What to do =
Each line below needs to be restated word for word.

Data below =
- Opening Delimiter -

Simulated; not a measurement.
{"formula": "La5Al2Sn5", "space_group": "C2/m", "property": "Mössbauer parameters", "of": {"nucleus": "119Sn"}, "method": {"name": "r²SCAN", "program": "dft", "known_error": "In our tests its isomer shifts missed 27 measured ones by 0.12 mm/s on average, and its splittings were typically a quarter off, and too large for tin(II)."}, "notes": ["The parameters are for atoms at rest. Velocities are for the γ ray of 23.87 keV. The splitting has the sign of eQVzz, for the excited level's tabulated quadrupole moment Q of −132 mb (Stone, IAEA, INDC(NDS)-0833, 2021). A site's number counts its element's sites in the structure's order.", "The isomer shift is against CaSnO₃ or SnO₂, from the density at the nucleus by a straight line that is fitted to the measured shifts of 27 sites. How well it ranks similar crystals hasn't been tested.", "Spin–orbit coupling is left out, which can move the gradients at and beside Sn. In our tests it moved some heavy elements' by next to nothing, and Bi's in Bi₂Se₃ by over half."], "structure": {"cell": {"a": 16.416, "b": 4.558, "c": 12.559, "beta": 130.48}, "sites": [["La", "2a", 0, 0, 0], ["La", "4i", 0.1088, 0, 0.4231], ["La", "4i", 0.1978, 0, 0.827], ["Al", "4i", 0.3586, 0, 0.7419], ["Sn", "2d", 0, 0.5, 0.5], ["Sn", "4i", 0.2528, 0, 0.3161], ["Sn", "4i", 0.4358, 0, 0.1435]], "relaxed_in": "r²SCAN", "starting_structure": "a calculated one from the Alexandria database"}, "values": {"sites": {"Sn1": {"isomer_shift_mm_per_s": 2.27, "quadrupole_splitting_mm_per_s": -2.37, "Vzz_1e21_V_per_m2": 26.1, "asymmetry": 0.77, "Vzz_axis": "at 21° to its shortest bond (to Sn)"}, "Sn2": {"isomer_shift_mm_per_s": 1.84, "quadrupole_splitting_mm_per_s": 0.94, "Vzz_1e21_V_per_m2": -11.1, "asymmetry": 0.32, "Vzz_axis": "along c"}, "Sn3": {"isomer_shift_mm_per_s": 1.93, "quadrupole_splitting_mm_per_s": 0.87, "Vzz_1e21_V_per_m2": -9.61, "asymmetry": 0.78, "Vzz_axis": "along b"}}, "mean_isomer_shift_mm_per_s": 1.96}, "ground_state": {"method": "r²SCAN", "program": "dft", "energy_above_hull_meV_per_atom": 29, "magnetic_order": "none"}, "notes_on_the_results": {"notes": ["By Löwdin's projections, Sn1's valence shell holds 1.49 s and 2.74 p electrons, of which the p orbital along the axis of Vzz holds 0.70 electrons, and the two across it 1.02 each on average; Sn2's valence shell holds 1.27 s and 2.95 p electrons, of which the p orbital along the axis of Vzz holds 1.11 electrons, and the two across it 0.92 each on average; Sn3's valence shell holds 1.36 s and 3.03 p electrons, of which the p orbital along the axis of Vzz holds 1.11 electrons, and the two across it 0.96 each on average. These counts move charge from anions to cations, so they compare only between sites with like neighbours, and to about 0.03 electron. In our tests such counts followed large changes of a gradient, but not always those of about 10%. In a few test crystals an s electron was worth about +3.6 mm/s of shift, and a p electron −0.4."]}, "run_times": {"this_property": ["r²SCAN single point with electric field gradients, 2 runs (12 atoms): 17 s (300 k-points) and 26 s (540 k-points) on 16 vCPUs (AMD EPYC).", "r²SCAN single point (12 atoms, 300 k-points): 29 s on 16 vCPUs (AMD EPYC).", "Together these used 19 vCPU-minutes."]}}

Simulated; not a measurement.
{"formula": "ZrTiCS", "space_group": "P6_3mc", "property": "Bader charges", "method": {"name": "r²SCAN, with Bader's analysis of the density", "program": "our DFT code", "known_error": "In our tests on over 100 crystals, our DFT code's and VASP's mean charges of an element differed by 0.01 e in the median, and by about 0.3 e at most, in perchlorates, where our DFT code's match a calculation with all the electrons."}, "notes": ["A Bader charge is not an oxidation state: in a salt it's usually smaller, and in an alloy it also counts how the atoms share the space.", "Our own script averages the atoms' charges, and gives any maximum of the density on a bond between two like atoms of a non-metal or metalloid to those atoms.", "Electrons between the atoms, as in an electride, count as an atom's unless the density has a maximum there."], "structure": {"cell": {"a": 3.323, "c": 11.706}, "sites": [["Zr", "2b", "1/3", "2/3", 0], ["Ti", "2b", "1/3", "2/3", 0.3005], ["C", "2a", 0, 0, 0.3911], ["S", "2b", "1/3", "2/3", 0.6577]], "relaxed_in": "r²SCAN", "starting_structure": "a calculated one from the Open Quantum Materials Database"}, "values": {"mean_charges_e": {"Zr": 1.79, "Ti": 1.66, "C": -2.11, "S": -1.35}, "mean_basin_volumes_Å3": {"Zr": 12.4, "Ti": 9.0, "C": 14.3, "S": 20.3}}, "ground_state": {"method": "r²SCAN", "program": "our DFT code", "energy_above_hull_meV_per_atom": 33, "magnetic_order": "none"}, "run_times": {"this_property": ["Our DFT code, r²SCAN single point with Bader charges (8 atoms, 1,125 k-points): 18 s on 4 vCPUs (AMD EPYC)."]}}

- Closing Delimiter -

Answer for the task =
Simulated; not a measurement.
{"formula": "La5Al2Sn5", "space_group": "C2/m", "property": "Mössbauer parameters", "of": {"nucleus": "119Sn"}, "method": {"name": "r²SCAN", "program": "dft", "known_error": "In our tests its isomer shifts missed 27 measured ones by 0.12 mm/s on average, and its splittings were typically a quarter off, and too large for tin(II)."}, "notes": ["The parameters are for atoms at rest. Velocities are for the γ ray of 23.87 keV. The splitting has the sign of eQVzz, for the excited level's tabulated quadrupole moment Q of −132 mb (Stone, IAEA, INDC(NDS)-0833, 2021). A site's number counts its element's sites in the structure's order.", "The isomer shift is against CaSnO₃ or SnO₂, from the density at the nucleus by a straight line that is fitted to the measured shifts of 27 sites. How well it ranks similar crystals hasn't been tested.", "Spin–orbit coupling is left out, which can move the gradients at and beside Sn. In our tests it moved some heavy elements' by next to nothing, and Bi's in Bi₂Se₃ by over half."], "structure": {"cell": {"a": 16.416, "b": 4.558, "c": 12.559, "beta": 130.48}, "sites": [["La", "2a", 0, 0, 0], ["La", "4i", 0.1088, 0, 0.4231], ["La", "4i", 0.1978, 0, 0.827], ["Al", "4i", 0.3586, 0, 0.7419], ["Sn", "2d", 0, 0.5, 0.5], ["Sn", "4i", 0.2528, 0, 0.3161], ["Sn", "4i", 0.4358, 0, 0.1435]], "relaxed_in": "r²SCAN", "starting_structure": "a calculated one from the Alexandria database"}, "values": {"sites": {"Sn1": {"isomer_shift_mm_per_s": 2.27, "quadrupole_splitting_mm_per_s": -2.37, "Vzz_1e21_V_per_m2": 26.1, "asymmetry": 0.77, "Vzz_axis": "at 21° to its shortest bond (to Sn)"}, "Sn2": {"isomer_shift_mm_per_s": 1.84, "quadrupole_splitting_mm_per_s": 0.94, "Vzz_1e21_V_per_m2": -11.1, "asymmetry": 0.32, "Vzz_axis": "along c"}, "Sn3": {"isomer_shift_mm_per_s": 1.93, "quadrupole_splitting_mm_per_s": 0.87, "Vzz_1e21_V_per_m2": -9.61, "asymmetry": 0.78, "Vzz_axis": "along b"}}, "mean_isomer_shift_mm_per_s": 1.96}, "ground_state": {"method": "r²SCAN", "program": "dft", "energy_above_hull_meV_per_atom": 29, "magnetic_order": "none"}, "notes_on_the_results": {"notes": ["By Löwdin's projections, Sn1's valence shell holds 1.49 s and 2.74 p electrons, of which the p orbital along the axis of Vzz holds 0.70 electrons, and the two across it 1.02 each on average; Sn2's valence shell holds 1.27 s and 2.95 p electrons, of which the p orbital along the axis of Vzz holds 1.11 electrons, and the two across it 0.92 each on average; Sn3's valence shell holds 1.36 s and 3.03 p electrons, of which the p orbital along the axis of Vzz holds 1.11 electrons, and the two across it 0.96 each on average. These counts move charge from anions to cations, so they compare only between sites with like neighbours, and to about 0.03 electron. In our tests such counts followed large changes of a gradient, but not always those of about 10%. In a few test crystals an s electron was worth about +3.6 mm/s of shift, and a p electron −0.4."]}, "run_times": {"this_property": ["r²SCAN single point with electric field gradients, 2 runs (12 atoms): 17 s (300 k-points) and 26 s (540 k-points) on 16 vCPUs (AMD EPYC).", "r²SCAN single point (12 atoms, 300 k-points): 29 s on 16 vCPUs (AMD EPYC).", "Together these used 19 vCPU-minutes."]}}

Simulated; not a measurement.
{"formula": "ZrTiCS", "space_group": "P6_3mc", "property": "Bader charges", "method": {"name": "r²SCAN, with Bader's analysis of the density", "program": "our DFT code", "known_error": "In our tests on over 100 crystals, our DFT code's and VASP's mean charges of an element differed by 0.01 e in the median, and by about 0.3 e at most, in perchlorates, where our DFT code's match a calculation with all the electrons."}, "notes": ["A Bader charge is not an oxidation state: in a salt it's usually smaller, and in an alloy it also counts how the atoms share the space.", "Our own script averages the atoms' charges, and gives any maximum of the density on a bond between two like atoms of a non-metal or metalloid to those atoms.", "Electrons between the atoms, as in an electride, count as an atom's unless the density has a maximum there."], "structure": {"cell": {"a": 3.323, "c": 11.706}, "sites": [["Zr", "2b", "1/3", "2/3", 0], ["Ti", "2b", "1/3", "2/3", 0.3005], ["C", "2a", 0, 0, 0.3911], ["S", "2b", "1/3", "2/3", 0.6577]], "relaxed_in": "r²SCAN", "starting_structure": "a calculated one from the Open Quantum Materials Database"}, "values": {"mean_charges_e": {"Zr": 1.79, "Ti": 1.66, "C": -2.11, "S": -1.35}, "mean_basin_volumes_Å3": {"Zr": 12.4, "Ti": 9.0, "C": 14.3, "S": 20.3}}, "ground_state": {"method": "r²SCAN", "program": "our DFT code", "energy_above_hull_meV_per_atom": 33, "magnetic_order": "none"}, "run_times": {"this_property": ["Our DFT code, r²SCAN single point with Bader charges (8 atoms, 1,125 k-points): 18 s on 4 vCPUs (AMD EPYC)."]}}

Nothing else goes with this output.